Either the PC of the exceptional instruction or the PC of the instruction after the exceptional instruction (PC+1) is saved in a safe place, for instance, a control register built for just such a purpose, typically called something like the exceptional PC (EPC) register. The choice of which value to save is based on the opcode of the exceptional instruction and the type of exception raised: some exception-raising instructions should be retried at the end of a handler's execution (e.g., a load or store instruction that causes a TLB miss), while others should be jumped over (e.g., TRAP instructions that invoke the operating system—jumping back to a TRAP instruction would simply re-invoke the trap and would cause an endless loop).
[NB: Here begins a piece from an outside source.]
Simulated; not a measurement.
{"formula": "RbSrMoF6", "space_group": "Imma", "property": "magnetic ground state among collinear orders", "method": {"name": "r²SCAN+U (U = 2.7 eV on Mo)", "program": "dft", "known_error": "On oxides and halides with a U in our tests, it told rightly whether a magnet has a net moment or is an antiferromagnet in 158 of 184, missed measured ordered moments by 0.3 μB on average, and gave an order to 10 of 11 that really have none. Its competing phases and elements may have used any of our builds. Put on one zero, their energies agreed within 0.13 meV per atom in nine of ten, but about one magnetic run in fifty ended in another state."}, "notes": ["The moments are spins alone, and a site's is that within a sphere whose radius is about 0.4 of its atom's shortest bond. That holds only a third to three quarters of a 4d or 5d ion's spin.", "A label such as F1 counts that element's sites, in the structure's order.", "The gap in r²SCAN+U may be too narrow, but a U on Mo or W can also open a gap in a crystal that is really a metal."], "caution": "Some of these results are doubtful; see the notes after them.", "values": {"magnetic_order": "ferromagnetic", "kind_of_order_is_decided_in_this_method": false, "net_moment_μB_per_formula_unit": 3.0, "magnetisation_T": 0.22, "site_moments_μB": {"Mo": 1.71, "F1": 0.03, "F3": 0.04}, "list_of_orders": [{"order": "spins opposed in none of the Mo–Mo pairs at 3.79 Å and all at 6.66 Å", "energy_meV_per_magnetic_atom": 0.0}, {"order": "spins opposed in none of the Mo–Mo pairs at 3.79 Å and half at 6.66 Å", "energy_meV_per_magnetic_atom": 0.0}, {"order": "parallel spins", "energy_meV_per_magnetic_atom": 0}, {"order": "spins opposed in half of the Mo–Mo pairs at 3.79 Å and half at 6.66 Å", "energy_meV_per_magnetic_atom": 0.9}, {"order": "spins opposed in all of the Mo–Mo pairs at 3.79 Å and half at 6.66 Å", "energy_meV_per_magnetic_atom": 1.9}]}, "structure": {"cell": {"a": 7.578, "b": 7.967, "c": 10.671}, "sites": [["Rb", "4e", 0, 0.25, 0.5982], ["Sr", "4a", 0, 0, 0], ["Mo", "4c", 0.25, 0.25, 0.25], ["F", "4e", 0, 0.25, 0.1675], ["F", "4e", 0, 0.25, 0.8803], ["F", "16j", 0.2159, 0.0692, 0.3833]], "relaxed_in": "r²SCAN+U (U = 2.7 eV on Mo)", "starting_structure": "a calculated one from the Alexandria database"}, "ground_state": {"method": "r²SCAN+U", "program": "dft", "energy_above_hull_meV_per_atom": 45}, "notes_on_the_results": {"notes": ["By their coarse meshes of k-points, the list's energies can be several meV off.", "The magnetic order is undecided, since the lowest states are too close to rank with confidence. One of them has opposed spins and no net moment, and the values are for another.", "This is the lowest state found from eight collinear starts. The list's distances and energies, per Mo, are from rougher runs with fewer k-points, on the structure relaxed from parallel spins. With the full k-points, and relaxed only where that promised a gain, the best other state lies within 0.1 meV per Mo of it. The gap depends on the order: in r²SCAN+U and on the same k-points, another state, with opposed spins and no net moment, has a gap that is 0.08 eV wider. In the rougher runs, an opposed order at +1.9 meV per Mo has a gap in r²SCAN+U that is 0.36 eV wider than parallel spins'. The list leaves out further states, from +1.9 up."]}}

If the exceptional instruction should be retried, the handler returns to PC; if the exceptional instruction should not be re-executed or retried, the handler returns to PC + 1.

2.

The exception type is used as an index into the interrupt vector table (IVT), located at a known physical address, and the vector corresponding to the exception type is loaded into the program counter. This is known as vectoring to the exception/interrupt handler.

3.

Some exceptions cause the hardware to perform additional steps before vectoring to the handler. For instance, when handling a TLB-miss exception, before vectoring to the handler, the hardware might create an address for the handler to use in searching the page table. Most architectures that use software-managed TLBs provide such a feature, and ours is described in detail later.

The general form of an exception/interrupt handler, a short piece of software deep in the operating system, looks like the following (note that, in this architecture, hardware places the machine into a privileged operating mode and saves the previous operating mode):

1.

Save the EPC in a safe location. This is done in case another exception or interrupt occurs before the handler has completed execution, which would cause the EPC register to be overwritten.

2.

Handle the exception/interrupt.

3.

Reload the EPC.

4.

Return the processor to the previous operating mode, e.g., user or privileged, and jump to the EPC.

Most architectures have a facility ("return-from-exception," or similar name) that performs step 4 in an atomic manner.